Every line of the entries below that carries the string "Imma" should be copied.

(Beginning of Given data)

Computed values

| Formula | Functional | Shortest bond from adsorbate Mo to surface Si [Å] | Shortest bond from adsorbate Mo to surface Mo [Å] | Shortest bond from adsorbate F to surface Mo [Å] | Longest Mo-F bond length within the adsorbate [Å] |
|---|---|---|---|---|---|
| MoF3 on the Mo/Si-terminated (110) surface of tetragonal MoSi2 | rev-vdW-DF2 | 2.38 | 2.94 | 2.15 | 2.04 |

Computed values

MACE-MPA-0 (machine-learned potential) run on orthorhombic Au₄In (space group Imma) finished: formation energy per atom = -0.07 eV atom⁻¹
DFT-PBEsol run on hexagonal Ti₂ScN (space group P6₃/mmc) finished: density of states N(E) averaged over approximately E_F ± 0.2 eV = 1.153 states/eV per atom
DFT (r2SCAN) run on orthorhombic La₃Li₂Sn₂ (space group Immm), (001) biaxial strain, ε = -2.4% finished: a-axis length = 4.530 angstrom, cell length b = 4.632 angstrom, c lattice constant = 19.33 angstrom, ρ_calc = 5.470 g/cm3, nearest-neighbor distance averaged over all atoms = 2.946 angstrom, shortest Sn nearest-neighbour distance = 2.701 angstrom
MACE-MPA-0 (machine-learned potential) run on monoclinic Hf₅Zr₃N₈ (space group P2/m), (001) biaxial strain, ε = -1.5% finished: strain-induced change in total energy = 7.100 meV atom⁻¹, mean in-plane stress (negative in compression) = -6.481 GPa
DFT-PBEsol run on monoclinic Sr₂Ni₆Sn (space group C2/m) finished: atomic volume = 16.3 Å³ per atom
PBEsol+DMFT run on tetragonal MnRu₄Pb₃ (space group I4/mmm), (001) biaxial strain, ε = +0.8% finished: maximum dynamically screened moment of a d shell in the paramagnetic state = 3.888 Bohr magnetons, largest instantaneous d-electron local moment = 4.006 Bohr magnetons
DFT-PBEsol run on L10 CoPt (space group P4/mmm), (001) biaxial strain, ε = +3% finished: density of states N(E) averaged over approximately E_F ± 0.2 eV = 1.264 states/eV per atom, mean Fermi speed = 3.537 10⁵ m/s, spin polarization P close to the Fermi level = -67.46 %, maximum spin magnetic moment on a single atom = 1.883 Bohr magnetons, orbital magnetic moment of the most magnetic element = 0.092 Bohr magnetons, strain-induced change in total energy = 24.52 meV atom⁻¹ [measured: CoPt (P4/mmm): ordered moment 1.7 μB (for Co, on a powder)]
GFN1-xTB (tight binding) run on tetragonal Sn₅Si₃ (space group P4̄m2) finished: Hill-averaged shear modulus G_H = 20.37 GPa, Young's modulus (Voigt–Reuss–Hill average) = 55.23 GPa, C11 = 91.15 GPa, C12 = 47.71 GPa, C13 = 54.06 GPa, C33 = 81.01 GPa
MACE-MPA-0 (machine-learned potential) run on monoclinic Mg₂Pb₂Zn₃S₇ (space group Cm) finished: frequency of the lowest Γ-point optical mode (negative values denote imaginary frequencies) = 20.27 cm⁻¹
hybrid DFT (HSE06) run on rhombohedral cesium hexafluoroosmate(V) (space group R3̄m), uniaxial strain ∥ [11̄00]: +0.5% finished: a-axis length = 8.149 angstrom, c lattice constant = 8.213 angstrom, ρ_calc = 4.626 g/cm3, nearest-neighbor distance averaged over all atoms = 2.052 angstrom, shortest Os nearest-neighbour distance = 1.892 angstrom, maximum distance from Os to its first-shell neighbors = 1.893 angstrom
DFT (r2SCAN) run on orthorhombic ZrTi₃N₂ (space group Imma) finished: density of states N(E) averaged over approximately E_F ± 0.4 eV = 0.486 states/eV per atom
hybrid DFT (HSE06) run on monoclinic Rb₂KNaCu₂P₂ (space group Pm) finished: theoretical E_g (direct) = 1.849 eV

Simulation summary

We ran DFT-PBE on rhombohedral BiO₃Sc (R3c, #161) and found that its computed energy band gap is 2.9 eV.

When the (112̄0) face of rhombohedral As₂GaIn (R3m, #160) (slab thickness = 4.2 Å) is calculated with DFT-r2SCAN (remark: doubtful: it includes the strain energy of another functional's geometry), the specific surface energy is 0.5 J m⁻².

When trigonal AsGa₂P (P3m1, #156) is calculated with DFT-PBE, the a-axis lattice constant is 3.964 Å, the cell length c is 6.535 Å, the volumetric mass density is 4.580 g/cm³, the mean nearest-neighbour distance is 2.414 Å and the minimum interatomic distance is 2.394 Å.

When the (001) face of orthorhombic O₂Ti (Pnma, #62) (slab thickness = 9.0 Å) is calculated with DFT-PBEsol, the computed energy band gap is 2.6 eV. In experiments on bulk O2Ti (phase not stated), the band gap is 2.9 eV.

When an aluminum dopant on a silicon site in MnP-type NiSi (Pnma, #62) (substitution level 1/16) is calculated with DFT-r2SCAN, the density of states N(E) averaged over approximately EF ± 0.4 eV is 0.252 states/eV per atom.

When a tellurium dopant on an antimony site (site 1 of 5) in trigonal Al₂In₄PSb₅ (P3m1, #156) (substitution level 1/15) is calculated with MACE-MPA-0+D3(BJ) (machine-learned potential), the substitution energy E_sub is -0.3 eV.

We ran DFT-PBEsol on the (110) face of orthorhombic CoGeNiSi (Pmm2, #25) (slab thickness = 8.9 Å) and found that its work function is 4.9 eV.

We ran SevenNet-l3i5 (machine-learned potential) on an oxygen dopant on a nitrogen site in Li3N-type NNa₃ (substitution level 1/8) and found that its substitution energy E_sub is -4.0 eV.

When the (100) face of β-As₂Ni (slab thickness = 4.7 Å) is calculated with DFT-PBEsol, the density of states N(E) averaged over approximately EF ± 0.2 eV is 0.636 states/eV per atom.

We ran SevenNet-0 (machine-learned potential) on cubic F₃HgRb (Pm3̄m, #221) and found that its atomic volume is 20 Å^3/atom. As measured, it has a volume of 17.86 Å³/atom (diffraction).

When a sheet of NbMoReS6 (Cm) (3 layers) is calculated with r2SCAN+D3(BJ)-ATM (remark: doubtful), the E_vac − E_CBM is 4.7 eV.

We ran MS2 on the (001) face of tetragonal HLi₄P (I4₁/a, #88) (slab thickness = 6.0 Å) (remark: doubtful: it includes the strain energy of another functional's geometry) and found that its specific surface energy is 0.7 J m⁻².

When a neutral vacancy on the chlorine sublattice (next to 2 Ca and 2 Sn) in tetragonal Ca₂Cl₃PSn (P4/mmm, #123) (28 atoms per supercell) is calculated with DFT-PBE, the density of states N(E) averaged over approximately EF ± 0.4 eV is 0.124 states/eV per atom.

When B substituting for C (next to 2 Hf and 4 Zr) in HfZr4C2N3 (Cm) (1 in 6) is calculated with DFT-PBE, the a-axis lattice constant is 10.90 Å, the length of lattice vector b is 3.284 Å, the cell length c is 8.048 Å, the ⟨dNN⟩ (dopant site, 6-fold coordination) is 2.334 Å and the change in cell volume per atom is 0.745 %.

We ran DFT-PBEsol on a tin dopant on a silicon site in orthorhombic HfPdSi (Pnma, #62) (substitution level 1/8) and found that its substitution energy E_sub is 1.5 eV.

We ran DFT-HSE06 on a nanosheet of monoclinic Bi₄Sb₂Te₉ (C2/m, #12) (2L) and found that its E_vac − E_CBM is 4.4 eV.

We ran SevenNet-l3i5 (machine-learned potential) on the (112̄0) face of trigonal AlAs₃Ga₂ (P3m1, #156) (slab thickness = 6.1 Å) and found that its specific surface energy is 0.6 J m⁻².

We ran DFT-PBE on hexagonal PRuSc (P6̄2m, #189) and found that its density of states N(E) averaged over approximately EF ± 0.4 eV is 0.377 states/eV per atom.

We ran B3LYP on the (001) face of alpha-cristobalite-like CO₂ (P4₁2₁2, #92) (slab thickness = 12.7 Å) and found that its computed energy band gap is 7.9 eV.

When a sheet of AlScO3 (P3m1) (3 layers) is calculated with PBE+D3(BJ) (remark: doubtful), the work function is 8.7 eV.

When a nanosheet of monoclinic F₆SnZr (P2/c, #13) (2L) is calculated with DFT (LDA), the ionization potential (IP) is 6.6 eV.

When the (110) face of cubic Co₂MnTi (Fm3̄m, #225) (slab thickness = 4.0 Å) is calculated with DFT (LDA), the work function is 4.6 eV.

We ran DFT-PBEsol on a sheet of YCl and found that its work function is 4.7 eV.

We ran DFT-PBEsol on a (010)-oriented slab of Si₄TaW (t_film ≈ 8 Å, surface ∥ parent {001}_tet, As replacing the outermost Si) and found that its work function is 4.8 eV.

{"compound": "BeSeTeZn", "space_group": "P3m1, No. 156", "method": "WC", "ΔE_f [eV atom⁻¹]": -0.3}
{"compound": "GeO₈Si₂Sn", "space_group": "Cmm2, No. 35", "method": "GGA-PBEsol", "ΔE_f [eV atom⁻¹]": -2.2}
{"compound": "CNVW", "space_group": "Pmn2₁, No. 31", "method": "GGA-PBE", "remark": "doubtful: it includes the strain energy of another functional's geometry", "ΔE_f [eV atom⁻¹]": -0.6}
{"compound": "AgIn", "space_group": "R3̄m, No. 166", "method": "r²SCAN+rVV10", "ΔE_f [eV atom⁻¹]": 0.0}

(End of Given data)

Reply to the task »
MACE-MPA-0 (machine-learned potential) run on orthorhombic Au₄In (space group Imma) finished: formation energy per atom = -0.07 eV atom⁻¹
DFT (r2SCAN) run on orthorhombic ZrTi₃N₂ (space group Imma) finished: density of states N(E) averaged over approximately E_F ± 0.4 eV = 0.486 states/eV per atom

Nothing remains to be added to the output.